UPDATED: Fri., Sept. 10, 2021

Ryan Dosch, voter services specialist, left, and Kit Anderson, supervisor at the Spokane County Elections Office, roll out carts with ballots headed to the post office, on Oct. 18, 2018.  (DAN PELLE/The Spokesman-Review)
Ryan Dosch, voter services specialist, left, and Kit Anderson, supervisor at the Spokane County Elections Office, roll out carts with ballots headed to the post office, on Oct. 18, 2018. (DAN PELLE/The Spokesman-Review)

Registered voters in Washington are mailed ballots whenever there’s an election in the community where they live.

That will happen at least once a year, but could happen up to four times.

Dates of elections are set by Washington law.

They are:

• The second Tuesday of February.

• The fourth Tuesday in April.

• The first Tuesday in August.

• The first Tuesday after the first Monday in November.

The February and April elections are considered “special elections” and are used by local governments, including school boards, fire districts, city councils and county commissions, seeking voter permission to raise taxes or asking voters if they want to approve a certain law. Local governments can also chose to use the August or November elections to pose these questions to voters.

If a voter lives in a location where no local government has opted to seek voter approval for a tax or other proposal, voters there will not be mailed special election ballots.

Candidates for public office are selected only in the August and November elections.

The August election, called a primary, is used to eliminate all but the two most popular candidates when more than two candidates are vying for an office. In Washington, for all public offices except United States president, the two candidates who receive the most votes – regardless of party – advance to the November election. That means two Republicans or two Democrats could advance.

The November election is called the general election. This is the election that selects the final winners for political offices.

In even number years, voters select candidates for county offices, state Legislature and Congress. Every four years coinciding with the presidential election, executive state offices, including governor, attorney general and secretary of state are chosen.
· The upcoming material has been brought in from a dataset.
Compound, Space group, System, Theory, Seebeck coefficient with 10¹⁹ holes per cm³ at 600 K from the bands alone [μV/K], Conductivity mass with 10¹⁹ holes per cm³ at 600 K [mₑ], Complexity factor with 10¹⁹ holes per cm³ at 600 K, Peak power factor with holes at 600 K for 10 fs [μW/(cm K²)], Peak power factor with holes at 600 K for 10 fs along the best axis [μW/(cm K²)], Ratio of the best axis's peak power factor with holes at 600 K to the worst axis's at that doping
Ga4SnSb2Se, I-4, "temperature: 600, bands: hse06, doping: 19", "Boltzmann transport at a constant relaxation time (r2SCAN's bands fitted to HSE06's, with spin-orbit coupling)", 307, 0.39, 1.6, 21.2, 23.1, 1.3
monoclinic Hg₂CdTe₃, Cc, "temperature: 600, bands: hse06, doping: 19", "Boltzmann transport at a constant relaxation time (r2SCAN's bands fitted to HSE06's, with spin-orbit coupling)", 301, 0.48, 1.6, 13.1, 13.2, 1.0
triclinic Sr₄ZrN₄, P-1, "temperature: 600, bands: hse06, doping: 19", "Boltzmann transport at a constant relaxation time (r2SCAN's bands fitted to HSE06's, with spin-orbit coupling)", 507, 2.95, 0.8, 13.3, 25.7, 5.8
orthorhombic In₂Te₂S, Imm2, "temperature: 600, bands: hse06, doping: 19", "Boltzmann transport at a constant relaxation time (r2SCAN's bands fitted to HSE06's, with spin-orbit coupling)", 351, 0.64, 1.3, 25.6, 28.1, 1.2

In odd number years, voters select candidates for city and town offices and other local governments, including school boards and fire district boards.

In odd number years, a race that includes two or fewer candidates will not appear on the primary ballot. In those circumstances, the candidates move directly to the general election ballot.

In even number years, races with two or fewer candidates will appear on the primary ballot even though both candidates are almost certain to advance to the November election.

Rules require that ballots be mailed to voters at least 18 days prior to an election.